The Everything Store: Jeff Bezos & The Age of Amazon by Brad Stone
Amazon.com started off delivering books through the mail. But its visionary founder, Jeff Bezos, wasn’t content with being a bookseller. He wanted Amazon to become the everything store, offering limitless selection and seductive convenience at disruptively low prices. To do so, he developed a corporate culture of relentless ambition and secrecy that’s never been cracked. Until now. Brad Stone enjoyed unprecedented access to current and former Amazon employees and Bezos family members, giving readers the first in-depth, fly-on-the-wall account of life at Amazon. Compared to tech’s other elite innovators–Jobs, Gates, Zuckerberg–Bezos is a private man. But he stands out for his restless pursuit of new markets, leading Amazon into risky new ventures like the Kindle and cloud computing, and transforming retail in the same way Henry Ford revolutionized manufacturing.
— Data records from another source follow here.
Computed values

Cu5Ni (P-3m1), (11-20) face, 6.3 Å film by HSE06 (remark: doubtful) -> work function 4.29 eV
Al2Ag4La (I4/mmm), (100) face, 3.5 Å film by PBEsol -> work function 4.30 eV
RhNb (P2/m), (001) face, 11.3 Å film by r2SCAN -> work function 4.27 eV
GaPt2Ti2Sb (I-42d), (110) face, 6.4 Å film by PBEsol -> work function 4.29 eV
Fe3Mn (P4/mmm), (110) face, 7.8 Å film by GAM (remark: doubtful) -> work function 4.37 eV
Ag2Pt, thin film exposing the (10-11) face, about 11 Å thick ({511} on the underlying cubic axes) by rev-vdW-DF2 -> work function 4.93 eV
AlCuNiTi, thin film exposing the (110) face, about 8 Å thick, with Pt for the outermost Al by HSEsol -> work function 4.80 eV
SrCu3Ge2 (C2/m), (100) surface, 21.3 Å film by HSE06 -> work function 3.85 eV
Cu5Sb (C2/m), (010) face, 5.6 Å film by PBEsol -> work function 4.62 eV
GaInTi4 (C2/m), (110) face, 11.4 Å film by r2SCAN -> work function 3.26 eV
CrInO2 (R-3m), (11-20) face, 6.0 Å film by PBEsol -> work function 4.01 eV
In5Au3Sb (Imm2), (010) face, 7.0 Å film by r2SCAN -> work function 4.14 eV
Ir2Ta (I41/amd), (101) face, 7.7 Å film by r2SCAN -> work function 4.56 eV
SrIrRh2Ga4 (R-3m), (10-10) surface, 6.1 Å film by r2SCAN+SOC -> work function 3.86 eV
PdMgF4, thin film exposing the (010) face, about 13 Å thick ({110} on the underlying tetragonal axes), with Cl for the outermost F by HSE06 -> work function 7.30 eV
ScPdAu4, (010) film, about 9 Å thick (on the ordered crystal's own axes), with Ag for the outermost Au by rev-vdW-DF2 -> work function 4.64 eV
Al2Fe5 (R-3m), (10-11) face, 10.2 Å film by LDA -> work function 4.16 eV
Pd3Te2 (R32), (0001) face, 10.6 Å film by SG4 -> work function 4.90 eV
Nb2Te3 (P21/m), (010) surface, 7.2 Å film by r2SCAN+SOC -> work function 4.95 eV
TiZnGa, (11-20) film, about 8 Å thick, with Pb for the outermost Ga by HSE06 -> work function 4.28 eV
SnAgSc (P63mc), (10-10) face, 3.9 Å film by TASK -> work function 3.54 eV
NiPdSb (F-43m), (110) face, 10.4 Å film by HISS -> work function 4.82 eV
AsP (C2/m), two-dimensional crystal, 5 layers by mBEEF -> work function 4.51 eV
Zr3C2 (R-3m), (11-20) face, 8.3 Å film by r2SCAN -> work function 2.99 eV
CoRu3WSi5 (P4mm), (110) face, 6.2 Å film by r2SCAN+rVV10 (remark: doubtful: the k-mesh, or the interpolation on it, may be too coarse) -> work function 4.92 eV
ZrMoSi (Pnma), (001) surface, 12.3 Å film by MS-B86bl -> work function 3.93 eV
CuPt3 (R-3m), (11-20) face, 4.1 Å film by r2SCAN -> work function 5.14 eV
NiZrSi (I4/mmm), (001) face, 12.9 Å film by r2SCAN -> work function 2.91 eV
Ag4La5 (C2/m), (010) face, 4.0 Å film by r2SCAN -> work function 2.67 eV
Ru2Sc3Mg (P4/mmm), (110) face, 6.8 Å film by optPBE-vdW -> work function 4.03 eV
BiSn2Ga (I-42d), (110) face, 9.1 Å film by r2SCAN -> work function 4.18 eV
NbPtGe (Pnma), (010) surface, 5.9 Å film by PBEsol -> work function 4.62 eV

THE EVERYTHING STORE will be the revealing, definitive biography of the company that placed one of the first and largest bets on the Internet and forever changed the way we shop and read.
Grounded: How Leaders Stay Rooted in an Uncertain World by Bob Rosen
Confronted by disruptive change and economic turbulence, many of today’s leaders find themselves ill-equipped to manage the hazards they now face. They must contend with chronic uncertainty, cynical employees, and personal burnout. Most are poorly served by the prevailing paradigm that obsessively focuses on what we do to produce short-term results while sabotaging who we are as healthy human beings. Few have seen alternatives, until now.
Grounded proposes a new approach that’s designed for actual humans who must grapple with these forces. This new paradigm speaks to our better selves. Based on the author’s Healthy Leader model, it focuses on the six personal dimensions that fuel—and refuel—the world’s top leaders: physical, emotional, intellectual, social, vocational, and spiritual health.
The book argues that leaders at every level can be more self-aware, develop their untapped potential, and drive significantly better results—for themselves, their teams, and their organizations.
David & Goliath: Underdogs, Misfits and the Art of Battling Giants by Malcolm Gladwell
Three thousand years ago on a battlefield in ancient Palestine, a shepherd boy felled a mighty warrior with nothing more than a stone and a sling, and ever since then the names of David and Goliath have stood for battles between underdogs and giants. David’s victory was improbable and miraculous. He shouldn’t have won.
Or should he have?
In David and Goliath, Malcolm Gladwell challenges how we think about obstacles and disadvantages, offering a new interpretation of what it means to be discriminated against, or cope with a disability, or lose a parent, or attend a mediocre school, or suffer from any number of other apparent setbacks.